I n 1990, there were 11 million mobile phones in the entire world. Today, there are 50 million in Japan alone. Nearly 400 million people around the globe carry the various makes and models of wireless phones; those ranks swell by about 1 million more every week. Experts predict that within five years, that number will top 1 billion, surpassing the number of land lines. Mobile telephony is exploding because phones are getting smarter, becoming capable of doing just about everything a computer can. This is the dawn of the unwired world.
The boom is pushed by several factors. The first is the price of portable phones, which, like virtually all other electronic devices, has been plummeting. Even the top-of-the-line models now cost less than a third of what they did a few years ago.

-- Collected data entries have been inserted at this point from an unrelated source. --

## SiF$_{3}$I_ads → SiF$_{3}$_ads + I_ads on silicon-terminated CoSi$_{2}$(111)
harmonic transition-state theory on RPBE//rev-vdW-DF2 results
log10 of the reverse reaction rate per site in s⁻¹ at unit coverages and 300 °C: -2.3
log10 of the reactive uptake coefficient per gas-surface collision at T = 300 °C: -11.9

## surface reaction NH$_{3}$_ads → NH$_{2}$_ads + H_ads on Mo(110) with 12.5 × 10¹⁴ cm⁻² of preadsorbed CO, cell cross-section 1.12 nm^2
harmonic transition-state theory on r2SCAN+rVV10//rev-vdW-DF2 results
remark: the same calculation in rev-vdW-DF2 missed its lab check on clean surfaces' barriers; the products may have a lower form, or attract
log10 of the reverse reaction rate per site in s⁻¹ at unit coverages and 300 °C: 5.4

## CF$_{3}$CHCHC(CF$_{3}$)O(a) → CF$_{3}$CCHC(CF$_{3}$)O(a) + H(a) on the Al-terminated (001) face of θ-CuAl$_{2}$
harmonic transition-state theory on rev-vdW-DF2 results
remark: this method missed its lab check on barriers; the surface itself rearranges
log10 of the reverse reaction rate per site in s⁻¹ at unit coverages and 300 °C: 6.8

## splitting of Si$_{3}$H$_{8}$* into SiH$_{3}$SiH$_{2}$* and SiH$_{3}$* on the tetragonal MoSi$_{2}$(112) surface with silicon as the outermost layer
harmonic transition-state theory on RPBE//rev-vdW-DF2 results
log10 of the reverse reaction rate per site in s⁻¹ at unit coverages and 300 °C: -6.3
log10 of the reactive uptake coefficient per gas-surface collision at T = 300 °C: -13.7

## the reaction C2H6* → 2 CH3* on Hf/N-terminated HfN(100)
harmonic transition-state theory on RPBE//rev-vdW-DF2 results
remark: the program warned about an electronic state
log10 of the reverse reaction rate per site in s⁻¹ at unit coverages and 300 °C: -16.3
log10 of the reactive uptake coefficient per gas-surface collision at T = 300 °C: -25.0

## the reaction SiCl3I* → SiCl2I* + Cl* on Si-terminated C54-TiSi2(111)
harmonic transition-state theory on RPBE//rev-vdW-DF2 results
log10 of the reverse reaction rate per site in s⁻¹ at unit coverages and 300 °C: 1.4
log10 of the reactive uptake coefficient per gas-surface collision at T = 300 °C: -13.8

## reaction of adsorbed WBr₅ with adsorbed H to form adsorbed WBr₄ and adsorbed HBr on the Si-terminated (112) surface of WSi₂ in the tetragonal structure
harmonic transition-state theory on optB88-vdW//rev-vdW-DF2 results
remark: the same calculation in rev-vdW-DF2 missed its lab check on barriers; the surface itself rearranges
log10 of the reverse reaction rate per site in s⁻¹ at unit coverages and 300 °C: 6.6

## Ni/Si-terminated NiSi(111): SiClOC(CH$_{3}$)(CHC(CH$_{3}$)(O))* -> SiOC(CH$_{3}$)(CHC(CH$_{3}$)(O))* + Cl*
harmonic transition-state theory on optB88-vdW//rev-vdW-DF2 results
remark: the same calculation in rev-vdW-DF2 missed its lab check on barriers; the surface itself rearranges
log10 of the reverse reaction rate per site in s⁻¹ at unit coverages and 300 °C: 1.9

## reaction Ru(tmm)(CO)2* → Ru(tmm)(CO)* + CO* on Al-terminated RuAl(100), tmm: trimethylenemethane
harmonic transition-state theory on r2SCAN+rVV10//rev-vdW-DF2 results
remark: the same calculation in rev-vdW-DF2 missed its lab check on barriers; the barrier may be far too high, as the path may not begin at the reactant's lowest pose
log10 of the reverse reaction rate per site in s⁻¹ at unit coverages and 300 °C: 7.9

## scission of chemisorbed Si$_{3}$H$_{8}$ into adsorbed SiH$_{3}$SiHSiH$_{3}$ and adsorbed H on CsCl-type RuSi(110) with Ru/Si termination
harmonic transition-state theory on rev-vdW-DF2 results
remark: this method missed its lab check on barriers; a bond is so stretched that an adsorbate may be little more than its pieces; the surface itself rearranges; it probably has a faster way to split
log10 of the reverse reaction rate per site in s⁻¹ at unit coverages and 300 °C: 8.4

## reaction Ir(MeCp)(cod)* → Ir(cyclo[CCH2CH2CHCHCH2CH2CH])(MeCp)* + H* on Ir(111), cod: 1,5-cyclooctadiene
harmonic transition-state theory on RPBE//rev-vdW-DF2 results
remark: no saddle was found on the path
log10 of the reverse reaction rate per site in s⁻¹ at unit coverages and 300 °C: -9.9
log10 of the reactive uptake coefficient per gas-surface collision at T = 300 °C: -22.4

## Al(CH$_{3}$CH(CH$_{2}$)CH$_{3}$)3Cl* + Ir(CO)$_{3}$* → Al(CH$_{3}$CH(CH$_{2}$)CH$_{3}$)2Cl* + Ir(CH$_{3}$CH(CH$_{2}$)CH$_{3}$)(CO)$_{3}$* on the Al/Ir-terminated IrAl(110) surface
harmonic transition-state theory on r2SCAN+rVV10//rev-vdW-DF2 results
remark: the same calculation in rev-vdW-DF2 missed its lab check on barriers; an adsorbate has partly split; the barrier may be far too high, as the path may not begin at the reactant's lowest pose; the path may not begin at the reactant's pose
log10 of the reverse reaction rate per site in s⁻¹ at unit coverages and 300 °C: -14.9

## reaction Al(CH3CH(CH2)CH3)2(CH3O)* → Al(CH3CH(CH2)CH3)(CH3O)* + CH3CH(CH2)CH3* on Al-terminated Al3Ta(110)
harmonic transition-state theory on rev-vdW-DF2 results
remark: this method missed its lab check on barriers; the path may not begin at the reactant's pose
log10 of the reverse reaction rate per site in s⁻¹ at unit coverages and 300 °C: 11.3
log10 of the reactive uptake coefficient per gas-surface collision at T = 300 °C: 0.0

## the reaction CH3C(C)CH3* → CH3C(C)CH2* + H* on Si-terminated TaSi2(10-12)
harmonic transition-state theory on RPBE//rev-vdW-DF2 results
remark: the surface itself rearranges
log10 of the reverse reaction rate per site in s⁻¹ at unit coverages and 300 °C: 7.0

## the reaction NH3* + O* → NH2* + OH* on Rh(211)
harmonic transition-state theory on RPBE//rev-vdW-DF2 results
log10 of the reverse reaction rate per site in s⁻¹ at unit coverages and 300 °C: 2.6

## the reaction AlH(CH3)2F* + TiF3* → Al(CH3)2F* + TiHF3* on Al-terminated γ-TiAl(110)
harmonic transition-state theory on rev-vdW-DF2 results
remark: this method missed its lab check on barriers
log10 of the reverse reaction rate per site in s⁻¹ at unit coverages and 300 °C: 9.2

## Al–CH$_{3}$CH(CH$_{2}$)CH$_{3}$ bond cleavage in Al(CH$_{3}$CH(CH$_{2}$)CH$_{3}$)(Cp)* to give Al(Cp)* and CH$_{3}$CH(CH$_{2}$)CH$_{3}$* on the Al/Co-terminated (110) surface of CoAl
harmonic transition-state theory on r2SCAN+rVV10//rev-vdW-DF2 results
remark: the same calculation in rev-vdW-DF2 missed its lab check on barriers; a much lower path may exist; the slab's lower magnetic state isn't used
log10 of the reverse reaction rate per site in s⁻¹ at unit coverages and 300 °C: -0.2

## the reaction W(CH2)(CH3)5* → W(CH3)5* + CH2* on W(110)
harmonic transition-state theory on RPBE//rev-vdW-DF2 results
remark: a lower path, on which other bonds change too, may exist; a reactant or product has no intact minimum
log10 of the reverse reaction rate per site in s⁻¹ at unit coverages and 300 °C: -1.9

## Ti(CH₃C(CH₂)CH₃)I3(ad) → TiI₃(ad) + CH₃C(CH₂)CH₃(ad) on Al₃Ti(110) (Al-terminated)
harmonic transition-state theory on r2SCAN+rVV10//rev-vdW-DF2 results
remark: the same calculation in rev-vdW-DF2 missed its lab check on barriers; the saddle has no imaginary mode on a rigid slab; may include the slab's own magnetism
log10 of the reverse reaction rate per site in s⁻¹ at unit coverages and 300 °C: 7.4

## breakup of surface-bound CH$_{3}$NH$_{2}$ into an adsorbed CH$_{3}$NH fragment and one hydrogen adatom on the scandium/silicon-terminated (010) face of ScSi (c the shortest axis, b the longest)
harmonic transition-state theory on RPBE//rev-vdW-DF2 results
log10 of the reverse reaction rate per site in s⁻¹ at unit coverages and 300 °C: -2.0
log10 of the reactive uptake coefficient per gas-surface collision at T = 300 °C: -7.3

## the reaction Mo(HF)NF2* → MoNF2* + HF* on Mo/N-terminated β-Mo2N(001)
harmonic transition-state theory on r2SCAN+rVV10//rev-vdW-DF2 results
remark: the same calculation in rev-vdW-DF2 missed its lab check on barriers; a lower minimum than the products' lies just after the saddle
log10 of the reverse reaction rate per site in s⁻¹ at unit coverages and 300 °C: 10.5

## the reaction COH* → OH* + C* on Cu(111)
harmonic transition-state theory on r2SCAN+rVV10//rev-vdW-DF2 results
remark: the same calculation in rev-vdW-DF2 missed its lab check on barriers; a lower minimum than the products' lies just after the saddle
log10 of the reverse reaction rate per site in s⁻¹ at unit coverages and 300 °C: 1.4

## reaction RuO(cymene)* → Ru(cymene)* + O* on Ru(10-15), cymene: p-cymene
harmonic transition-state theory on rev-vdW-DF2 results
remark: this method missed its lab check on barriers; the barrier may be far too high, as the path may not begin at the reactant's lowest pose
log10 of the reverse reaction rate per site in s⁻¹ at unit coverages and 300 °C: 3.6

## Ta(NH)Cl$_{5}$* → Ta(NH)Cl$_{4}$* + Cl* on the N-terminated ε-TaN(10$\bar{1}$1) surface
harmonic transition-state theory on r2SCAN+rVV10//rev-vdW-DF2 results
remark: the same calculation in rev-vdW-DF2 missed its lab check on barriers; a bond is so stretched that an adsorbate may be little more than its pieces
log10 of the reverse reaction rate per site in s⁻¹ at unit coverages and 300 °C: -11.7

But phones are only worth buying when they can be used, and the growth of a global infrastructure for wireless communications is the second key ingredient of the wireless boom. A truly worldwide web is just about in place. The pieces started to fall in place when Vodafone, a British cell-phone maker, bought AirTouch, an American rival, in January. That purchase forced other wannabe global contenders to respond in kind. Cable and Wireless bested NTT for International Digital Communications in Japan. MCI WorldCom bought Sprint last month; Germany's Mannesmann followed by purchasing Orange, Britain's third-largest operator. AT&T has teamed up with British Telecom to offer their customers service in 150 countries. And now Vodaphone AirTouch has launched a hostile takeover bid for Mannesmann.